Requirement: Where the string "tetragonal" appears in a line of the data, show that line.

Stored items from a collection:
━━━━
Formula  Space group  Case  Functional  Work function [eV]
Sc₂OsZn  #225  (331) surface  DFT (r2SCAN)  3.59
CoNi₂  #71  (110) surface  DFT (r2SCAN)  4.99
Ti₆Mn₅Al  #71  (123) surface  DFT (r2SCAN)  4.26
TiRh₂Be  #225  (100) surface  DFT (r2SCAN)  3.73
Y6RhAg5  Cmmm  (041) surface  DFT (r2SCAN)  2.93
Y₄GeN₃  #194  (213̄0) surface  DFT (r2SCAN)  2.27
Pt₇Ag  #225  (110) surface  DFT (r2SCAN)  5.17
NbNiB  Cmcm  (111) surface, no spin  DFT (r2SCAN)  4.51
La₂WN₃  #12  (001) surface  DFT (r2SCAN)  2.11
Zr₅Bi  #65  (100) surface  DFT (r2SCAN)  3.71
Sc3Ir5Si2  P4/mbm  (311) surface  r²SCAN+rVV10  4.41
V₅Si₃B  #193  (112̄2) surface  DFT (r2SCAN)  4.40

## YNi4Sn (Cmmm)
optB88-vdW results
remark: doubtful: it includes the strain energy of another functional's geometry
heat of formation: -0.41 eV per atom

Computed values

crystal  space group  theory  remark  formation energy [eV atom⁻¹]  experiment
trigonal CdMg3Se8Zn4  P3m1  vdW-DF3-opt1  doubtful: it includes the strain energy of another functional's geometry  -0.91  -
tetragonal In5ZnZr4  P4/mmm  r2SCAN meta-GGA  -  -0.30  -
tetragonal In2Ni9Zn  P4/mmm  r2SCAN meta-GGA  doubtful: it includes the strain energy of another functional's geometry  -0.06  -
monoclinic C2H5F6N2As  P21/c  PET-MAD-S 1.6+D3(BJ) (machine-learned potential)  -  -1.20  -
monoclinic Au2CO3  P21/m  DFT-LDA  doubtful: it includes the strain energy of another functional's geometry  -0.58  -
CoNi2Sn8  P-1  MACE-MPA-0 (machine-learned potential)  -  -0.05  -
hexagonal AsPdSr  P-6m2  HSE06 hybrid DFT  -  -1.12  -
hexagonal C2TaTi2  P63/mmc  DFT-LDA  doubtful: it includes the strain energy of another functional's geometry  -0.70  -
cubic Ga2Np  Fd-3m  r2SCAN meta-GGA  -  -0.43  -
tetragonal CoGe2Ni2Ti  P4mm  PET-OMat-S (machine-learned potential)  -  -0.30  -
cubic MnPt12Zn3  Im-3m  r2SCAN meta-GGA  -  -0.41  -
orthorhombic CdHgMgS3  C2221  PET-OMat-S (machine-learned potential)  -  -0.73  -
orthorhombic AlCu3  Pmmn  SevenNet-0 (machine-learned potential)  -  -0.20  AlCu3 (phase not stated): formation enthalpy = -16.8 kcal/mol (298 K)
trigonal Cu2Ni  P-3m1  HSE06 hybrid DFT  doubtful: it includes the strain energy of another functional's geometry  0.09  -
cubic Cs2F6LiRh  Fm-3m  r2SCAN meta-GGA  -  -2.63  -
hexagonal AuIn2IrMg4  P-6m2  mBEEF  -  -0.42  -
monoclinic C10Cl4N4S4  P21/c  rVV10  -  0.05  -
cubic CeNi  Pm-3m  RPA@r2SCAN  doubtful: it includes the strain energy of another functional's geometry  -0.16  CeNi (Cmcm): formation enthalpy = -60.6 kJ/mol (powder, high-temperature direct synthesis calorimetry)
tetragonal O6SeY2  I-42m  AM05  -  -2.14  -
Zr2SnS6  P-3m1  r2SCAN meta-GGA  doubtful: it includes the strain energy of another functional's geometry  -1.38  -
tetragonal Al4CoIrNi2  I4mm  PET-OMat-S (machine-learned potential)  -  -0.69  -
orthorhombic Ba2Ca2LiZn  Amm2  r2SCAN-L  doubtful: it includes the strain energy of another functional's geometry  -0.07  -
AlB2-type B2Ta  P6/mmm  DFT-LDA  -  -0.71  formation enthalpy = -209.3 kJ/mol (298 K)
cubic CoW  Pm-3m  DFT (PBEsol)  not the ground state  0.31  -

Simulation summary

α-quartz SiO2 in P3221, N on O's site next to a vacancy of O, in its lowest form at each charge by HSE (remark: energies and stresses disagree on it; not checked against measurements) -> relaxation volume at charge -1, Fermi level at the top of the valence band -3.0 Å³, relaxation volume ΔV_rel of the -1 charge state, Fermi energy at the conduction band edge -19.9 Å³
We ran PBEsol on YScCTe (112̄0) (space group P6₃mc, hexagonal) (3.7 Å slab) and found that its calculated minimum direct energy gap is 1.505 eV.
━━━━
Reply to the exercise:
tetragonal In5ZnZr4  P4/mmm  r2SCAN meta-GGA  -  -0.30  -
tetragonal In2Ni9Zn  P4/mmm  r2SCAN meta-GGA  doubtful: it includes the strain energy of another functional's geometry  -0.06  -
tetragonal CoGe2Ni2Ti  P4mm  PET-OMat-S (machine-learned potential)  -  -0.30  -
tetragonal O6SeY2  I-42m  AM05  -  -2.14  -
tetragonal Al4CoIrNi2  I4mm  PET-OMat-S (machine-learned potential)  -  -0.69  -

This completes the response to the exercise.